[ACTIVITY] From the listing below, select every line where the word "geometry" appears.

------ SUPPLIED DATA ------

Calculated properties

DFT-r2SCAN predicts that Dy2HgNi2 (Cmmm) has a cell volume per atom of 19.7 Å³ per atom. DFT-r2SCAN predicts that Sr2ZnWO6 (P21/c) has a cell volume per atom of 12.5 Å³ per atom. As measured, it has a volume of 12.52 Å³/atom (diffraction). DFT-r2SCAN gives CdRh2O4 (Pnma) a cell volume per atom of 10.8 Å³ per atom. rev-vdW-DF2 predicts that (NS2)8(AsF6)7(PF6) (C2/m) has a cell volume per atom of 15.8 Å³ per atom. DFT-r2SCAN gives La2Au12Ga7 (P-3) a cell volume per atom of 19.2 Å³ per atom. DFT-r2SCAN predicts that AlCoGa2 (Cmcm) has a cell volume per atom of 13.9 Å³ per atom. r²SCAN+U gives Mg8O16V5 (C2/m) a cell volume per atom of 10.0 Å³ per atom. r²SCAN+rVV10 gives MgHg24Cd12Se36 (P1) (no spin) a cell volume per atom of 28.7 Å³ per atom.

| Compound | System | Method | Remark | Result |
|---|---|---|---|---|
| splitting of chemisorbed CH<sub>2</sub>N into adsorbed HCN and a hydrogen adatom on Si-terminated NbSi<sub>2</sub>(10-12) | - | RPBE//rev-vdW-DF2 | not checked against measurements; the surface itself rearranges | reaction energy at infinite separation of the adsorbed species 0.10 eV |
| a-SiO<sub>2</sub> with an OH site density of 4.1 sites/nm² | reaction O-H* + MoCl5 → O-MoCl4* + HCl at a full inhibitor layer of butyl(dimethylamino)dimethylsilane (bound by SiMe2(nBu)(NMe2) + H* → SiC6H15* + C2H7N; 2.1 per nm²), slab cell with a surface area of 1.45 nm² | optB88-vdW//r2SCAN+rVV10 | not checked against measurements; one patch of a glass that a learned potential made; the slab has a lower form | energy of the adsorbed products relative to the separated reactants 0.38 eV; ΔE<sub>rxn</sub> (separated reactants → separated products) 0.18 eV |
| Si<sub>28</sub>B<sub>24</sub>N<sub>54</sub>C<sub>8</sub>H<sub>10</sub> model of amorphous SiBCN with 8 at.% hydrogen | reaction Si-C + H2O → Si-OH + H-C of one molecule with one Si-C bond, at one 1.97 Å bond picked for a low product, with the attacked Si bonded to 3 N and 1 C, and the leaving C to 4 Si at angles of 94°, 115° and 116° to the bond | PBE0-D3(BJ) on r2SCAN+rVV10 geometries | the same calculation in r2SCAN+rVV10 missed its lab check on reaction energies; the glass is a bond-switching model; other bonds change too; this glass's gap and easiest reactions may be those of defects; the molecule splits at another bond first | energy of reaction from the separated gas molecule and glass, negative when energetically favored -1.45 eV |
| GaN(10-10) surface with one OH on every surface Ga atom and one H on every surface N atom | etch step *NH + HCl(g) → Cl (on 1 Ga) + *NH-H (HCl splitting its H-Cl bond), 0.99 nm² slab model | HSE06-D3(BJ)//r2SCAN+rVV10 | not checked against measurements | product energy relative to the separated reactants 0.88 eV |
| loss of one H atom from adsorbed CH<sub>3</sub>C(O)CC(CH)O to the Mo(110) surface, leaving CH<sub>2</sub>C(O)CC(CH)O* and H* | - | RPBE//rev-vdW-DF2 | not checked against measurements | reaction energy at infinite separation of the adsorbed species 0.18 eV |
| reaction Ru(CH2CHCHCH2)(PhEt)* + O* → Ru(CH2CHCHCH)(PhEt)* + OH* on Ru(10-11) | PhEt: ethylbenzene | RPBE//rev-vdW-DF2 | this method puts whole depositions too far uphill | reaction energy at infinite separation of the adsorbed species 0.59 eV |
| a-SiCN:H with 21 at.% H (modeled as Si<sub>46</sub>N<sub>32</sub>C<sub>26</sub>H<sub>28</sub>) | reaction Si-H + H2O → Si-OH + H2 of one molecule with one Si-H bond, typical-bond average, N = 3 | r2SCAN+rVV10 | this method missed its lab check on reaction energies; the glass is a bond-switching model; this glass's gap and easiest reactions may be those of defects; many such bonds gave no path | reaction energy (relative to the gas-phase molecule and pristine glass, by-product in the gas phase, negative if exothermic) -0.89 eV |
| the reaction Ir(acac)(CO)2* → Ir(acac)(CO)* + CO* on Ir(111) | acac: acetylacetonate | r2SCAN+rVV10//rev-vdW-DF2 | this method puts whole depositions too far uphill | reaction energy at infinite separation of the adsorbed species -0.07 eV |
| splitting of CH<sub>2</sub>CCH* into co-products CH<sub>2</sub>C* and CH* on the (111) face of copper | - | RPBE//rev-vdW-DF2 | not checked against measurements | reaction energy at infinite separation of the adsorbed species 1.26 eV |
| bilayer-stepped 4H-SiC(000-1), otherwise H-saturated | reaction SiHCl(g) → SiHCl* (addition to dangling bonds; one Si atom bonds to the bare site) at a bare Si atom at a step's edge, neighbouring Si atom carrying H, lateral cell area 2.62 nm² | ωB97M-V//r2SCAN+rVV10 with a CCSD(T) cluster correction | not checked against measurements | reaction energy from separated reactants to product -2.21 eV |
| otherwise H-passivated Si(001)-2×1 surface with non-rebonded SB steps | reaction Cl* + H* → HCl(g) (recombinative desorption) at two neighbouring atoms of a step's edge (Ge-Cl and Ge-H), lateral cell area of 4.73 nm² | r2SCAN+rVV10 | not checked against measurements; a state with two lone dangling bonds may have a lower, spin-polarized form; its electronic state is in doubt | reaction energy ΔE<sub>r</sub> to the isolated products 2.40 eV; energy of desorption of the gaseous product 0.24 eV |
| CH<sub>3</sub>N(CH<sub>3</sub>)CH<sub>2</sub>C(CH<sub>3</sub>)O* dissociation to CH<sub>3</sub>N(CH<sub>3</sub>)CH<sub>2</sub>C(CH<sub>2</sub>)O* + H* on Ni-terminated δ-Ni<sub>2</sub>Si(100) (cell axes ordered b < a < c) | - | r2SCAN+rVV10//rev-vdW-DF2 | not checked against measurements | reaction energy at infinite separation of the adsorbed species -0.18 eV |
| CHCHC* → CHCC* + H* on the Sc/Si-terminated ScSi(010) surface (lattice constants c < a < b) | - | optB88-vdW//rev-vdW-DF2 | not checked against measurements; the program warned about an electronic state | reaction energy at infinite separation of the adsorbed species 0.40 eV |
| the reaction Ta(CH3)2NCl2* + H* → Ta(CH3)NCl2* + CH4* on N-terminated ε-TaN(10-11) | - | optB88-vdW//rev-vdW-DF2 | this method puts whole depositions too far uphill | reaction energy at infinite separation of the adsorbed species -0.19 eV |
| breakup of surface-bound P2 into 2 adsorbed P on TaSi<sub>2</sub>(10-12) terminated by Si | - | RPBE//rev-vdW-DF2 | not checked against measurements; the surface itself rearranges | reaction energy at infinite separation of the adsorbed species -0.25 eV |
| loss of one H atom from adsorbed COOH to the Rh(111) surface, leaving CO<sub>2</sub>* and H* | - | optB88-vdW//rev-vdW-DF2 | not checked against measurements | reaction energy at infinite separation of the adsorbed species 0.09 eV |
| a-Ta<sub>2</sub>O<sub>5</sub> with an OH site density of 4.7 sites/nm² | reaction Ru(tmm)(CO)3 → Ru(tmm)(CO)2* + CO (Ru(tmm)(CO)3 = tricarbonyl(trimethylenemethane)ruthenium) at a full inhibitor layer of butanethiol (bound by BuSH + OH* → C4H9S* + H2O; 3.1 per nm²), slab cell with a surface area of 1.27 nm² | optB88-vdW//r2SCAN+rVV10 | not checked against measurements; one patch of a glass that a learned potential made; the slab has a lower form | energy of the adsorbed products relative to the separated reactants 0.81 eV; ΔE<sub>rxn</sub> (separated reactants → separated products) 0.83 eV |
| dissociation of adsorbed SiBrN(CH<sub>3</sub>)<sub>2</sub> into SiN(CH<sub>3</sub>)<sub>2</sub>* and Br* on Si-terminated t-MoSi<sub>2</sub>(112) (tetragonal) | - | RPBE//rev-vdW-DF2 | not checked against measurements | reaction energy at infinite separation of the adsorbed species -0.21 eV |
| (111) surface of silicon with one F atop every top-layer Si atom | etch step (*Si)2SiF2 + H(g) → (*Si)SiHF2 + *Si• (H• breaking the Si-Si back bond; once the site has reacted with 1 F2), A = 1.15 nm² per surface cell | HSE06-D3(BJ)//r2SCAN+rVV10 with a ωB97M-V cluster correction | not checked against measurements; an adsorbed atom starts beneath the surface | reaction energy relative to the separated reactants -1.50 eV |
| reaction Co(tmeda)Cl2* + SiCl3* → Co(tmeda)Cl* + SiCl4* on Co/Si-terminated CoSi(100) | tmeda: tetramethylethylenediamine | optB88-vdW//rev-vdW-DF2 | this method puts whole depositions too far uphill | reaction energy at infinite separation of the adsorbed species 1.43 eV |
| amorphous Si<sub>2</sub>N<sub>2</sub>O substrate exposing 1.7 NH<sub>2</sub>, 3.4 OH and 3.4 NH sites per square nanometer | reaction O-H* + SiH4 → O-SiH3* + H2, slab cell with a surface area of 1.18 nm² | HSE06-D3(BJ)//r2SCAN+rVV10 | not checked against measurements; its edge-sharing tetrahedra may be unusually reactive; one patch of a glass that a learned potential made; the gaseous product is hardly bound there; the slab has a lower form | energy of the adsorbed products relative to the separated reactants -0.95 eV |
| surface reaction CHNH* → HCN* + H* on the Si-terminated IrSi(011) surface (axes b < a < c) | - | RPBE//rev-vdW-DF2 | not checked against measurements | reaction energy at infinite separation of the adsorbed species 0.74 eV |
| the reaction Co(cyclo[C(CHCH3)CHCHCHCH])(EtCp)* → Co(EtCp)* + cyclo[C(CHCH3)CHCHCHCH]* on Co(0001) | - | rev-vdW-DF2 | this method puts whole depositions too far uphill | reaction energy at infinite separation of the adsorbed species -0.76 eV |
| a-HfO<sub>2</sub> with an OH site density of 6.7 sites/nm² | reaction O-H* + HfCl4 → O-HfCl3* + HCl at a full inhibitor layer of butanethiol (bound by BuSH + OH* → C4H9S* + H2O; 3.3 per nm²), less one molecule per cell,, slab cell with a surface area of 1.19 nm² | ωB97M-V//r2SCAN+rVV10 | not checked against measurements; one patch of a glass that a learned potential made; the separated products may be too high | ΔE<sub>rxn</sub> (separated reactants → separated products) -0.72 eV |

Computed values

* gas-phase reaction PH2(OEt) → PH + EtOH: PBE0-D3(BJ) (remark: not checked against measurements; the products need a change of spin) activation enthalpy at 298 K (one step) 259.7 kJ/mol, activation entropy at 298 K and 1 bar (one step) 8 J/(mol K)
* p(2×1)-O/Mo(110) (0.5 ML, threefold hollow), Cl atom (bonded to 3 Mo of the surface) of reacted HfCl4 (split into Cl3Hf (on Mo and O) and Cl (on Mo)), coverage 0.89 per nm²: RPBE ΔSCF on r2SCAN+rVV10 geometries (remark: its lab check passed, but had no case like this; other products may be lower) core-level Cl 2p3/2 binding energy (from the Fermi level, calibrated to one measured line) 198.89 eV
* aqueous [Co(C₂H₄NO₂)(H₂O)₄]²⁺ ion, octahedral, singlet, ligand bound by 1 amine N and 1 carboxyl O; ligand, in any protonation state: glycinate: B3LYP-D4/C-PCM with no outer waters highest harmonic wavenumber 3777 cm-1
* amorphous MoO₃, OH coverage 4.1 nm⁻² (native MoOx model), pyridine adsorbed, 1.46 nm² cell: transition-state theory on ωB97M-V//r2SCAN+rVV10 (remark: not checked against measurements; one patch of a glass that a learned potential made) Arrhenius activation energy of molecular desorption (250 °C) 0.77 eV, log10 of the rate constant of molecular desorption in s⁻¹ (150 °C) 8.3, log10 of the rate constant of molecular desorption in s⁻¹ (250 °C) 10.0, log10 of the rate constant of molecular desorption in s⁻¹ (350 °C) 11.2, log10 of the rate constant of molecular desorption in s⁻¹ (450 °C) 12.0
* gaseous Ta(O)H2⁺, singlet, cation of: dihydridooxotantalum: B2GP-PLYP-D3(BJ)//ωB97X-D3(BJ) electronic energy of the triplet relative to the singlet 0.56 eV
* gas-phase reaction Hf(iPr)(NMe2)3 → HfH(NMe2)3 + propene: transition-state theory on CCSD(T)//PBE0-D3(BJ) (remark: not checked against measurements) log10 of the high-pressure rate constant in s⁻¹ (200 °C) -2.9, log10 of the high-pressure rate constant in s⁻¹ (300 °C) -0.2, log10 of the high-pressure rate constant in s⁻¹ (400 °C) 1.8
* monoclinic HfO2 (P21/c), Ir on Hf's site, net spin 1 μB at charge -4 and 0 μB at charge -5, in a metastable form at charge -5: HISS (remark: one charge is never the lowest (negative U); an unsure charge correction; such values missed their lab check) relaxation energy (charge -4, from the geometry of charge -5) 1.40 eV, Huang Rhys factor (charge -4, from the geometry of charge -5) 55, effective phonon energy (charge -4, along the -4/-5 configuration coordinate) 22 meV, relaxation energy (charge -5, from the geometry of charge -4) 1.32 eV, Huang Rhys factor (charge -5, from the geometry of charge -4) 51, effective phonon energy (charge -5, along the -4/-5 configuration coordinate) 22 meV
* gaseous MoCl6, name: molybdenum hexachloride: binary-encounter-Bethe (BEB) theory on Hartree-Fock orbitals with an ωB97M-V threshold (remark: not checked against measurements; Hartree-Fock's electronic state may differ from DFT's) electron-impact ionization rate coefficient (Maxwellian electrons, kT = 2 eV) 3.2e-16 m³/s, electron-impact ionization rate coefficient (Maxwellian electrons, kT = 3 eV) 3.3e-15 m³/s, electron-impact ionization rate coefficient (Maxwellian electrons, kT = 5 eV) 2.5e-14 m³/s, electron-impact ionization rate coefficient (Maxwellian electrons, kT = 10 eV) 1.4e-13 m³/s
* Fe (Im-3m), H trapped at a vacancy, ferromagnetic, vacancies in equilibrium, under 1 bar of H2, if no compound forms: PBEsol on rescaled RPBE geometries (remark: not checked against measurements) log10 of the solubility in H atoms per host atom (100 °C) -27.1, log10 of the solubility in H atoms per host atom (400 °C) -16.1, log10 of the solubility in H atoms per host atom (800 °C) -10.9
* the gas-phase reaction W(OEt)6 → WH(OEt)5 + MeCHO: transition-state theory on PBE0-D3(BJ) (remark: not checked against measurements) log10 of the high-pressure rate constant in s⁻¹ (200 °C) -11.4, log10 of the high-pressure rate constant in s⁻¹ (300 °C) -7.2, log10 of the high-pressure rate constant in s⁻¹ (400 °C) -4.2
* the reaction CH3CH* → CH2CH* + H* on Si-terminated TaSi2(10-12): harmonic transition-state theory on r2SCAN+rVV10//rev-vdW-DF2 (remark: the same calculation in rev-vdW-DF2 missed its lab check on barriers) log10 of the forward rate constant in s⁻¹ (200 °C) 6.5, log10 of the forward rate constant in s⁻¹ (300 °C) 7.6, log10 of the forward rate constant in s⁻¹ (400 °C) 8.3, log10 of the backward rate constant in s⁻¹ (300 °C, per site at unit coverages) 5.4
* gaseous InH2(NEtMe), name: (ethylmethylamido)dihydridoindium: ωB97X-D3(BJ) shortest In-H distance (center to ligand) 1.708 Å, longest In-H distance (center to ligand) 1.718 Å, In-N distance 2.014 Å, H-In-H angle 127 degrees, smallest H-In-N angle 111 degrees, largest H-In-N angle 122 degrees
* amorphous InGaZnO₄ surface bearing 6.9 OH per square nanometre, etch step *Ga + *OH + HCl(g) + H2O(g) → *Ga-Cl + H2O(g) + H2O(g) (HCl turning OH into H2O, with H2O as the proton's relay, with its Cl going to Ga), 1.16 nm² cell: r2SCAN+rVV10 (remark: one patch of a glass that a learned potential made; the surface is metastable, as it has a lower form) zero-point correction to the co-adsorption energy of both molecules before reaction 0.14 eV, zero-point correction to the reaction energy (from the separated reactants to the separated products) 0.05 eV
* aqueous reaction H2O2 + H14Si9 (SMILES [SiH2]1[SiH]2[SiH2][SiH]3[SiH2][SiH]1[SiH2][SiH]3[SiH2]2) → H2O + H14OSi9 (SMILES O1[SiH2][SiH]2[SiH2][SiH]3[SiH2][SiH]1[SiH]([SiH2]2)[SiH2]3), undissociated molecules at 1 mol/L in pure water, no explicit solvent: r2SCAN-D4/SMD//B3LYP-D4 (remark: checked against only a few measurements) Gibbs energy of reaction at 25 °C -461.6 kJ/mol
* GaMe3 adsorbed on Si(100)-(2×1), with one Cl on each dimer atom, coverage 0.85 per nm², reacted: split into GaC2H6Cl (with Cl from the surface, unbound) and CH3 (on Si), 1 Ga-C bond opened: ωB97M-V//r2SCAN+rVV10 (remark: not checked against measurements; other products may be lower) reactive adsorption energy from the gas (negative if exothermic) -1.21 eV
* gaseous PbI2, name: lead diiodide: ωB97M-V//ωB97X-D3(BJ) change in the cation's energy on relaxing from the neutral's geometry (the cation is rearranged) -0.60 eV, change in the anion's energy on relaxing from the neutral's geometry -0.26 eV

------

[EXERCISE OUTPUT]
* monoclinic HfO2 (P21/c), Ir on Hf's site, net spin 1 μB at charge -4 and 0 μB at charge -5, in a metastable form at charge -5: HISS (remark: one charge is never the lowest (negative U); an unsure charge correction; such values missed their lab check) relaxation energy (charge -4, from the geometry of charge -5) 1.40 eV, Huang Rhys factor (charge -4, from the geometry of charge -5) 55, effective phonon energy (charge -4, along the -4/-5 configuration coordinate) 22 meV, relaxation energy (charge -5, from the geometry of charge -4) 1.32 eV, Huang Rhys factor (charge -5, from the geometry of charge -4) 51, effective phonon energy (charge -5, along the -4/-5 configuration coordinate) 22 meV
* gaseous PbI2, name: lead diiodide: ωB97M-V//ωB97X-D3(BJ) change in the cation's energy on relaxing from the neutral's geometry (the cation is rearranged) -0.60 eV, change in the anion's energy on relaxing from the neutral's geometry -0.26 eV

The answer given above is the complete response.